While ATA does not oppose the proposed study, we strongly oppose using legislative fiat to terminate existing grants of antitrust immunity based on long established law and policy. The traveling and shipping public will suffer from a withdrawal of the immunity, which fosters the development of seamless networks of service so beneficial to airline customers. Doing so also would be tremendously unfair to the airlines who, in good faith reliance on a valid exercise of DOT authority, have invested millions of dollars in developing and integrating alliance operations. The affected carriers, their employees, shareholders and other investors have a legitimate expectation that alliance operations will remain immunized unless and until the department determines that circumstances have changed to warrant a reexamination or compliance questions arise, and that the same standards used to award antitrust immunity will apply to any future review.
Arbitrarily terminating antitrust immunity will have a harsh impact on airline employees and cause a ripple effect across the travel and tourism industry at a time when U.S. unemployment is escalating rapidly. Based on data from our members, we estimate that this bill could cost as many as 15,000 airline jobs. This is because parties to a prospective alliance often will not go forward without antitrust immunity. However justifiably confident as they may be to the legality of an alliance under antitrust laws, they simply cannot incur the uncertainty and risk associated with a potential legal challenge after an alliance has begun operations. Antitrust cases are disruptive and very costly to defend, even when completely without merit, and raise the specter of catastrophic damage claims. Thus, unless immunized, the parties likely would be forced to abandon an alliance, even if immunity is revoked only temporarily. For an industry that lost 28,000 jobs last year and employs 150,000 (28 percent) fewer people than it did in mid-2001, with thousands of more cuts slated for 2009, this bill could not come at a worse time. It is antithetical to the aims of the Obama administration economic stimulus objectives.

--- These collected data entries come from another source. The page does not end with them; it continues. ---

First-principles data

HSE06 on r2SCAN+rVV10 geometries gives layered hexagonal AlN doped with 8.33 cat% Sc, held flat (clamped to the wurtzite phase's (0001) plane at +1% biaxial strain, one quasi-random Al44Sc4N48 cell) (remark: not checked against measurements) a VBM relative to the wurtzite film's VBM (anion-aligned) of 1.38 eV and a lowest unoccupied eigenvalue with the wurtzite film's set to zero (anion alignment) of -0.02 eV.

Computed values

Ti4SnC2P (P-6m2)
functional: r2SCAN+SOC
density of states within about 0.4 eV of the Fermi level: 0.368 states/eV per atom

TiMoSi (P-62m)
functional: DFT (PBEsol)
bulk modulus: 198 GPa

Rb2MgMnF6 (Fm-3m), Ca substituting for Mg, 1 in 4
functional: DFT (PBEsol)
net spin moment of the cell: 20 μB
largest spin moment on one atom: 4.370 μB

ReSTe (P-1), 2D sheet, 3 layers
functional: revTPSS
ionization energy: 5.00 eV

First-principles data

Formula, Theory, "Zr-L bond length in the reactant (L = leaving ligand, bound through N) [Å]", Total Wiberg-Mayer bond index to the leaving ligand, Compliance-based force constant of the bond that breaks [N/m], q_Bader(leaving ligand) in the reactant [e], Electronic bond dissociation energy without fragment relaxation [kJ mol⁻¹]
gas-phase reaction ZrF4(NH2Me) → ZrF4 + MeNH2, PBE0-D3(BJ), 2.437, 0.30, 84, 0.09, 129
gas-phase reaction Zr(NMe2)4(NHMe2) → Zr(NMe2)4 + HNMe2, PBE0-D3(BJ), 2.559, 0.21, 50, 0.03, 93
DFT results

At the GGA-PBEsol level, alpha-ThSi2-type LaGe₂ shows a density of states within about 0.2 eV of the Fermi energy of 0.391 states/eV per atom.
According to r2SCAN meta-GGA, Ta₄FeCo (space group I422, no. 97) ([110]–[001] shear strain: +1.5%) has a density of states within about 0.2 eV of the Fermi energy of 0.943 states/eV per atom, an E_strained − E_unstrained of 0.708 meV/atom and a stress in shear of 0.999 GPa.
At the DFT-LDA level, WMoSiGe₃ (space group Amm2, no. 38) shows a density of states within about 0.2 eV of the Fermi energy of 0.206 states/eV per atom.
At the GGA-PBEsol level, Ta₃Mg (space group P4/mmm, no. 123) shows a density of states within about 0.2 eV of the Fermi energy of 0.754 states/eV per atom, a ⟨v_F⟩ of 3.997 10⁵ m/s, a VRH shear modulus G of 66.93 GPa, a Young's modulus E in the Hill approximation of 170.7 GPa, an elastic stiffness constant C11 of 229.5 GPa and an elastic stiffness constant C12 of 113.8 GPa.
At the GGA-PBEsol level, A15 V₃Pt (space group Pm3̄n, no. 223) (uniaxial strain ε = +0.75% along [110]) shows a density of states within about 0.2 eV of the Fermi energy of 1.425 states/eV per atom, an E_strained − E_unstrained of 0.613 meV/atom and a uniaxial stress σ (positive in tension) of 1.904 GPa.
According to HSE06 hybrid DFT, ScAuZnAl (space group F4̄3m, no. 216) has a density of states within about 0.2 eV of the Fermi energy of 0.239 states/eV per atom, a ⟨v_F⟩ of 10.09 10⁵ m/s, a VRH shear modulus G of 36.70 GPa, a Young's modulus E in the Hill approximation of 98.81 GPa, an elastic stiffness constant C11 of 131.2 GPa and an elastic stiffness constant C12 of 94.84 GPa.
According to r2SCAN meta-GGA, W₂IrNi (space group Pmm2, no. 25) has a density of states within about 0.2 eV of the Fermi energy of 0.617 states/eV per atom and a ⟨v_F⟩ of 4.429 10⁵ m/s.
At the HSE06+D3(BJ) level, TiPt₂S₂Se₄ (space group P3m1, no. 156) (-0.5% (0001) biaxial strain) shows a density of states within about 0.2 eV of the Fermi energy of 0.147 states/eV per atom, an E_strained − E_unstrained of 0.571 meV/atom and a mean in-plane stress (negative in compression) of -0.975 GPa.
DFT results

## As2BaCa2O8 (space group R-3, no. 148)
r²SCAN results
ΔEf: -2.49 eV atom⁻¹

## As4Fe3Ni (space group Pm, no. 6)
r2SCAN+rVV10 results
cell volume per atom: 13.8 Å³/atom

Closely integrated, immunized alliances provide a lawful means for U.S. airlines to achieve significant consumer benefits, optimizing the utilization of both U.S. and foreign carrier networks to mutual advantage. DOT has approved international airline alliances because they produce numerous and substantial benefits both to the public and the participating carriers. Public benefits include new on-line service and more frequent and convenient on-line service options, more connecting options across alliances and enhanced inter-alliance competition. More options and greater competition translates into more competitive fares for consumers. Carrier benefits include strengthened ability to compete, efficient use of assets and enhanced financial performance. The public will lose these important benefits if antitrust immunity is withdrawn – even temporarily – and carriers are forced to demonstrate that an alliance satisfies new and different standards.
We urge you to revise HR 831 to make it just a study bill, and to await the outcome of the study before proposing additional measures. Thank you for considering our views.